In this story Anna Denham discusses her collaboration with the Walks on Wednesdays (WOW) group, and Nene Park Trust.

In late 2020, I made a plea to some of the Disabled People’s User Led Organisations (DPULOs) that we work with for their support in gathering some case studies. I worked with the National Outdoors for All Working group to contribute to the Out of Bounds report. We needed some positive success stories of how accessibility in green spaces can be achieved. These would help bring the report to life.

Sandie, CEO at Disability Peterborough, said she had just the story for me. So my collaboration with the organisation’s Walks on Wednesdays (WOW) group, and Nene Park Trust, began.

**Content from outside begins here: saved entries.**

compound & space group & case & functional & remark & result \\
\hline
GaInN2 & I-42d & H_i center, in the growth that favours it most & ML-r2SCAN with HSE06 band edges & further charges may be stable & defect formation enthalpy with the Fermi energy at midgap 0.53 eV \\
BaNa2Cd2Si2Se6 & C2 & interstitial Mg & an ML model of the study of a defect (r2SCAN+rVV10, against HSE06's band edges) & further charges may be stable & mid-gap defect formation energy in the most favourable chemical-potential limit 1.88 eV \\
AlMg2CuTe4 & I-4 & H_i center & an ML model of the study of a defect (r2SCAN+rVV10, against HSE06's band edges) & further charges may be stable & mid-gap defect formation energy in the most favourable chemical-potential limit 1.51 eV \\
Ta2MgO6 & P42/mnm & Mo_Ta center, in the growth that favours it most & ML-r2SCAN with HSE06 band edges & further charges may be stable & defect formation enthalpy with the Fermi energy at midgap -0.01 eV \\
Sc2GeS5 & P63/mmc & Ge_S center, in the growth that favours it most & ML-r2SCAN+rVV10 with HSE06 band edges & further charges may be stable & defect formation enthalpy with the Fermi energy at midgap 1.64 eV \\
HgMgSe2 & P-4m2 & Li_Hg center, in the growth that favours it most & ML-r2SCAN+rVV10 with HSE06 band edges & further charges may be stable & defect formation enthalpy with the Fermi energy at midgap 0.37 eV \\
Ba4O9P2 & P21/c & Ba_i center, in the growth that favours it most & ML-r2SCAN with HSE06 band edges & further charges may be stable & defect formation enthalpy with the Fermi energy at midgap 2.45 eV \\
In7AlAs8 & F-43m & interstitial S & an ML model of the study of a defect (r2SCAN+rVV10, against HSE06's band edges) & further charges may be stable & mid-gap defect formation energy in the most favourable chemical-potential limit 2.13 eV \\
Cu3LiRb4F12 & Cmc21 & F_i center, in the growth that favours it most & ML-r2SCAN with HSE06 band edges & further charges may be stable & defect formation enthalpy with the Fermi energy at midgap 1.09 eV \\
SnMgAsP & I212121 & Hg_As center, in the growth that favours it most & ML-r2SCAN+rVV10 with HSE06 band edges & further charges may be stable & defect formation enthalpy with the Fermi energy at midgap 1.89 eV \\
Ga2In4Sr3As6 & P63mc & Y_Sr center, in the growth that favours it most & ML-r2SCAN with HSE06 band edges & further charges may be stable & defect formation enthalpy with the Fermi energy at midgap 0.78 eV \\
Tl3BSe3 & P21/m & Si on B's site, in the growth that favours it most & ML-r2SCAN+rVV10 with HSE06 band edges & further charges may be stable & defect formation enthalpy with the Fermi energy at midgap 1.29 eV \\
BaMg3(CO3)4 & R32 & Rb on Ba's site, in the growth that favours it most & ML-r2SCAN with HSE06 band edges & further charges may be stable & defect formation enthalpy with the Fermi energy at midgap -1.09 eV \\
Nb2SrO4 & Pbcm & S_O center, in the growth that favours it most & ML-r2SCAN with HSE06 band edges & further charges may be stable & defect formation enthalpy with the Fermi energy at midgap 1.02 eV \\
PtMgLa2O6 & P21/c & Li_Mg center, in the growth that favours it most & ML-r2SCAN with HSE06 band edges & further charges may be stable & defect formation enthalpy with the Fermi energy at midgap -0.79 eV \\
Al2CdS4 & I-4 & Al_i center, in the growth that favours it most & ML-r2SCAN+rVV10 with HSE06 band edges & further charges may be stable & defect formation enthalpy with the Fermi energy at midgap 1.94 eV \\
Zn4TeS3 & R3m & Pb_Te center, in the growth that favours it most & ML-r2SCAN with HSE06 band edges & further charges may be stable & defect formation enthalpy with the Fermi energy at midgap 1.65 eV \\
Y2Sr2NaAsS4 & C2/m & Ca_Na center, in the growth that favours it most & ML-r2SCAN with HSE06 band edges & further charges may be stable & defect formation enthalpy with the Fermi energy at midgap -0.58 eV \\
In4GeS4 & Pa-3 & Cl_S center & an ML model of the study of a defect (r2SCAN, against HSE06's band edges, with one trapped carrier's self-interaction removed) & further charges may be stable & mid-gap defect formation energy in the most favourable chemical-potential limit -0.13 eV \\
Y2SrSi3O10 & P-1 & Zn_i center, in the growth that favours it most & ML-r2SCAN with HSE06 band edges & further charges may be stable & defect formation enthalpy with the Fermi energy at midgap 2.14 eV \\
Mo2MgO7 & P21/c & Na_i center & an ML model of the study of a defect (r2SCAN, against HSE06's band edges, with one trapped carrier's self-interaction removed) & further charges may be stable & mid-gap defect formation energy in the most favourable chemical-potential limit -0.07 eV \\
Ag2ZnMgSe3 & I-42d & Li_Zn center, in the growth that favours it most & ML-r2SCAN+rVV10 with HSE06 band edges & further charges may be stable & defect formation enthalpy with the Fermi energy at midgap 0.10 eV \\
γ-Ta2Ba4O9 & P63/m & Ti_Ta center, in the growth that favours it most & ML-r2SCAN with HSE06 band edges & further charges may be stable & defect formation enthalpy with the Fermi energy at midgap 0.04 eV \\
NbYO4 & C2/c & Cl_i center & an ML model of the study of a defect (r2SCAN, against HSE06's band edges) & further charges may be stable & mid-gap defect formation energy in the most favourable chemical-potential limit 5.00 eV \\
SnSr2S4 & Ama2 & Sn_S center, in the growth that favours it most & ML-r2SCAN+rVV10 with HSE06 band edges & further charges may be stable & defect formation enthalpy with the Fermi energy at midgap 2.49 eV \\
C32H40N2S2 & P-1 & C vacancy, in the growth that favours it most & ML-r2SCAN with HSE06 band edges & further charges may be stable & defect formation enthalpy with the Fermi energy at midgap 0.37 eV \\
Al2InP3 & Cc & H_i center & an ML model of the study of a defect (r2SCAN, against HSE06's band edges) & further charges may be stable & mid-gap defect formation energy in the most favourable chemical-potential limit 1.91 eV \\
GaAgSeS & Cc & Si_Ga center & an ML model of the study of a defect (r2SCAN+rVV10, against HSE06's band edges) & further charges may be stable & mid-gap defect formation energy in the most favourable chemical-potential limit 0.51 eV \\
Ag2In2TeSe3 & C2 & interstitial H, in the growth that favours it most & ML-r2SCAN+rVV10 with HSE06 band edges & further charges may be stable & defect formation enthalpy with the Fermi energy at midgap 1.31 eV \\
SnBaN2 & R-3m & Va_N center, in the growth that favours it most & ML-r2SCAN with HSE06 band edges & further charges may be stable & defect formation enthalpy with the Fermi energy at midgap 0.26 eV \\
GaYCaGeO6 & I41/a & C_O center, in the growth that favours it most & ML-r2SCAN+rVV10 with HSE06 band edges & further charges may be stable & defect formation enthalpy with the Fermi energy at midgap 4.76 eV \\
ZnO & F-43m & F on O's site, in the growth that favours it most & ML-r2SCAN with HSE06 band edges & further charges may be stable & defect formation enthalpy with the Fermi energy at midgap -0.76 eV \\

The History of our collaboration

I met (virtually) with Sandie, Chris, who leads the WOW walking group, and Susan, a Project Development Officer at Nene Park Trust, working on accessibility. They told me how the group came about, how it had grown, and most importantly, why it is still going and so popular ten years later.

We co-wrote the Walks on Wednesday’s success story to accompany the report. Understandably, there was a lot of interest in their story. One organisation even contacted us to ask if they could use it as a model for their staff training on building inclusive partnerships.

I kept in touch with Sandie, Chris, and Susan over the following months, informing them of my interest in their story. I promised I would one day visit and join them for a walk at Nene Park.

On the first Wednesday in May, I travelled to Ferry Meadows at Nene Park, Peterborough. I met with Chris and some of her fellow walkers. Sandie from Disability Peterborough also joined us for a ‘Walk on Wednesday’ (WOW).

I arrived a little early, so I wandered around the visitor centre, including an impressive farm shop stocking lots of local produce. I noticed a lot of information available for visitors, including various information boards including a large map outside, also written in braille and tactile elements. The facilities were also accessible and inclusive, with accessible toilets and mobility scooters for free hire.

People gradually arrived and chatted, catching up on news until it was time to set off.

Being active together

The weather was grey and drizzly, but that had not deterred people from coming. When it was time, we all set off for a walk around the two beautiful, tranquil lakes in the park. I noted that the paths were flat and well maintained and that there were plenty of benches and potential rest points along the way, where you could sit and enjoy the sights, sounds and smells of the park.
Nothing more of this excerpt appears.